No, this is not about special effects and environmental mapping in 3D-graphics, but about the experience of writing the game so far. Reason I’m writing this is, that I hit 501 commits today and thought it might be a good time to look back.
pyherc is my pet project that I have been working in a form or another for years. It all started back in the 90s, when I wanted to program the greatest rpg-game ever. I was using Turbo Pascal back then and learned quite a bit about basics of object oriented programming, but never got the game even to run.
Next try was some years later when I started learning C/C++ and tried writing the game again. Success was about as good as with Turbo Pascal (so, I learned how objects work in C/C++ and how easy it is to get tangled to little details), but again I didn’t get a playable game.

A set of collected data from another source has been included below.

Computed values

hexagonal Nb5Ge3 (r2SCAN-relaxed structure) was studied in PBEsol, where its areal ballistic conductance for transport normal to the (0001) plane equals 0.319 ×10¹⁵ S/m², its areal ballistic conductance for transport normal to the (10-10) plane equals 0.236 ×10¹⁵ S/m², its areal ballistic conductance for transport normal to the (11-20) plane equals 0.236 ×10¹⁵ S/m² and its areal ballistic conductance for transport normal to the (10-11) plane equals 0.305 ×10¹⁵ S/m².
Ga (space group Cmce, no. 64) (r2SCAN cell and atomic positions, with b > c > a) was studied in r²SCAN, where its areal ballistic conductance for transport normal to the (111) plane equals 0.451 ×10¹⁵ S/m².
LiSrGe2 (space group Pnma, no. 62) (geometry optimized at the r²SCAN level, axis convention b < a < c) was studied in r²SCAN + spin-orbit coupling, where its areal ballistic conductance for transport normal to the (111) plane equals 0.271 ×10¹⁵ S/m².
Within r²SCAN + spin-orbit coupling, Pd5InSe (space group P4/mmm, no. 123) (r2SCAN-relaxed structure) is found to have an areal ballistic conductance for transport normal to the (001) plane of 0.373 ×10¹⁵ S/m², an areal ballistic conductance for transport normal to the (100) plane of 0.354 ×10¹⁵ S/m², an areal ballistic conductance for transport normal to the (110) plane of 0.398 ×10¹⁵ S/m², an areal ballistic conductance for transport normal to the (101) plane of 0.386 ×10¹⁵ S/m² and an areal ballistic conductance for transport normal to the (111) plane of 0.400 ×10¹⁵ S/m².
Au2InGa2 (space group P6_3/mmc, no. 194) was studied in TASK (remark: not checked against measurements), where its areal ballistic conductance for transport normal to the (0001) plane equals 0.473 ×10¹⁵ S/m², its areal ballistic conductance for transport normal to the (10-10) plane equals 0.673 ×10¹⁵ S/m², its areal ballistic conductance for transport normal to the (11-20) plane equals 0.685 ×10¹⁵ S/m², its areal ballistic conductance for transport normal to the (10-11) plane equals 0.661 ×10¹⁵ S/m² and its average Sharvin conductance per unit area over all plane orientations equals 0.605 ×10¹⁵ S/m².
LuNiGa2 (space group Cmcm, no. 63) (r2SCAN cell and atomic positions, with b > c > a) was studied in LAK, where its areal ballistic conductance for transport normal to the (001) plane equals 0.365 ×10¹⁵ S/m², its areal ballistic conductance for transport normal to the (100) plane equals 0.557 ×10¹⁵ S/m², its areal ballistic conductance for transport normal to the (010) plane equals 0.373 ×10¹⁵ S/m², its areal ballistic conductance for transport normal to the (110) plane equals 0.539 ×10¹⁵ S/m², its areal ballistic conductance for transport normal to the (101) plane equals 0.523 ×10¹⁵ S/m² and its areal ballistic conductance for transport normal to the (011) plane equals 0.411 ×10¹⁵ S/m².
ScGe2 (space group Cmcm, no. 63) was studied in HSE06 (remark: not checked against measurements), where its areal ballistic conductance for transport normal to the (111) plane equals 0.626 ×10¹⁵ S/m² and its average Sharvin conductance per unit area over all plane orientations equals 0.585 ×10¹⁵ S/m².
Within HSE06, Cs (space group P63/mmc) (r2SCAN structure) is found to have an areal ballistic conductance for transport normal to the (0001) plane of 0.237 ×10¹⁵ S/m², an areal ballistic conductance for transport normal to the (10-10) plane of 0.231 ×10¹⁵ S/m², an areal ballistic conductance for transport normal to the (11-20) plane of 0.238 ×10¹⁵ S/m² and an areal ballistic conductance for transport normal to the (10-11) plane of 0.230 ×10¹⁵ S/m².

Calculated properties

B11C3N10 in P-6m2 / DFT (r2SCAN) / E_form: -1.11 eV per atom
Zn15SnS16 in P3m1 / r²SCANh / E_form: -0.93 eV per atom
ZnCd2BeTe4 (R3m), +1% biaxial strain in the (0001) plane by MS0 → atomic volume 30.4 Å³ per atom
DFT results

| compound | symmetry | functional | highest plasma frequency of any direction [eV] | difference between the highest and the lowest plasma frequency [eV] |
|---|---|---|---|---|
| Ni4Bi13I6 | Immm | r2SCAN+rVV10 | 4.01 | 3.59 |
| LiB2C2 | P-3m1 | r2SCAN+rVV10 | 6.46 | 0.97 |
| BaRhH2 | Cmcm | r2SCAN+rVV10 | 4.81 | 4.04 |
| CsPd5BiS2 | I4mm | r2SCAN+rVV10 | 3.50 | 2.83 |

Simulation summary

At the r²SCAN level, Ca1 O1 Se1 Zn1 in P63mc shows a volume of 18.7 Å³ per atom.

At the r²SCAN level, Co1 Ge2 Mn2 in I4/mmm shows a net magnetic moment of 0.00 μB per atom.

According to r²SCAN, MnNi3Ga in I4mm has a formation energy of -0.30 eV per atom.

At the r²SCAN level, Fe1 Ti1 in Pm-3m shows a net magnetic moment of 0.00 μB per atom.

According to r2SCAN+U, rock salt manganese monoxide has a volume of 11.0 Å³ per atom. Experimentally, it has a volume of 10.97 Å³/atom (diffraction).

According to r2SCAN+U, Co1 La1 Mn1 O6 in P312 (remark: the magnetic order is undecided) has a largest atomic moment of 2.50 μB, a magnetisation of 0.11 T and a lead of parallel spins over the best other order of -122 meV per magnetic atom.

At the r²SCAN level, Mn8 Na2 O9 in I-4m2 shows a net magnetic moment of 0.00 μB per atom.

At the r²SCAN level, neodymium orthochromite (NdCrO3) in Pnma shows a density of 7.05 g/cm³ and an energy above competing phases of -115 meV/atom. As measured, it has a density of 7.088 g/cm³ (perovskite, from unit-cell volume).

According to r²SCAN, pentlandite nonacobalt octasulfide (remark: the magnetic order is undecided) has a largest atomic moment of 0.23 μB, a magnetisation of 0.00 T, a size of the spin polarisation at Fermi level of 0.0 % and a lead of parallel spins over the best other order of 0.0 meV per magnetic atom.

At the r²SCAN level, Be1 Co5 Mn1 Si1 in P4/mmm shows a density of 7.66 g/cm³, a cohesive energy of 4.67 eV/atom and a states at Fermi level of 0.26 per eV per atom.

According to r²SCAN, F4 Li2 Mg1 in Imma has a capacity for Li of the first step of oxidation of 469 mAh/g and a capacity for Li of the first step of reduction of 469 mAh/g.

According to r2SCAN+U, rutile ferrous fluoride has a largest atomic moment of 3.45 μB, a magnetisation of 0.00 T and a lead of parallel spins over the best other order of -19 meV per magnetic atom. As measured, it has an ordered moment of 4 μB (for Fe, 23 K). As measured, FeF2 (amorphous) has a saturation moment per atom of 1.3 μB (film, approximate; saturated at high field, below 21 K, magnetization).

According to r2SCAN+U, layered LiCrO2 in R-3m has a net magnetic moment of 0.00 μB per atom.

At the r2SCAN+U level, Co1 Fe3 O6 in C2 shows a formation energy of -1.54 eV per atom.

At the r2SCAN+U level, F15 Fe2 Sc3 in P4/mmm shows a largest atomic moment of 4.08 μB, a magnetisation of 0.00 T and a lead of parallel spins over the best other order of -127 meV per magnetic atom.

At the r²SCAN level, high-temperature hexagonal barium monoaluminate shows a formation energy of -3.32 eV per atom. In the lab, BaAl2O4 (P63) shows a formation enthalpy of -2324 kJ/mol (298 K, Kubaschewski's thermochemical tables).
DFT results

[HSE06] Pb2RuBiO6 [P21/c, No. 14] (remark: not the ground state): largest spin moment on one atom = 1.800 μB
[rev-vdW-DF2] NbW3Mo [Fmm2, No. 42], (010) face, 6.7 Å film (remark: doubtful: it includes the strain energy of another functional's geometry): surface energy = 3.45 J/m2
[GGA-PBEsol] Ga4AlSb5 [I-4m2], neutral Al vacancy, 50-atom cell: theoretical gap between filled and empty levels = 0.000 eV
[MS2] CaBiO2I [I4mm], In substituting for Ca, 1 in 5: net spin moment of the cell = 1 μB, largest spin moment on one atom = 0.390 μB
[PET-OMat-S (machine-learned potential)] Zr4CoPt [I422, No. 97] (remark: without LO-TO splitting): highest zone-center phonon = 195 cm-1
[r²SCAN] Sc4CrCuC4 [Cm]: volume = 13.7 Å³/atom
[PET-OMAD-S+D3(BJ) (machine-learned potential)] AlIn5Sb6 [P31m, No. 157]: shear modulus (Hill average) = 19.39 GPa, Young's modulus (Hill average) = 51.21 GPa, highest zone-centre vibration of the computed cell = 304.8 cm⁻¹, energy of mixing from InSb and AlSb in the P63mc structure = 1.020 meV/atom, Poisson's ratio (Hill average) = 0.321, Vickers hardness (empirical estimate) = 2.928 GPa
[GGA-PBEsol] BaPdAs [P-6m2, No. 187], (11-20) face, 10.8 Å film: density of states within about 0.2 eV of the Fermi level = 0.771 states/eV per atom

Then came Java and I thought it would be useful language to learn (I also liked the amount of libraries available out there) and I started hacking the code together. This time I actually got runnable game, where you could walk around, pick up and eat bananas and kill some randomly wandering monsters. This was also the first time I was exposed to unit testing. I wrote some of those, but the approach was not very structured or disciplined. Despite of that, I quickly realised that writing unit tests was good way to catch bugs before you could even run the code in actual game. Eventually I gave up with the game though and abandoned it.
Latest try has been written with Python. So far the results have been much better than before. I have playable game (albeit very basic) with extensive test cases around it. I’m trying to maintain healthy pace (not coding too much, not abandoning the project completely), while learning and trying out new things (inversion of control, dependency injection, doctests and so on). The game isn’t anything particularly special, but I’m quite proud that I finally got this far. Lets see where next 500 commits will take me.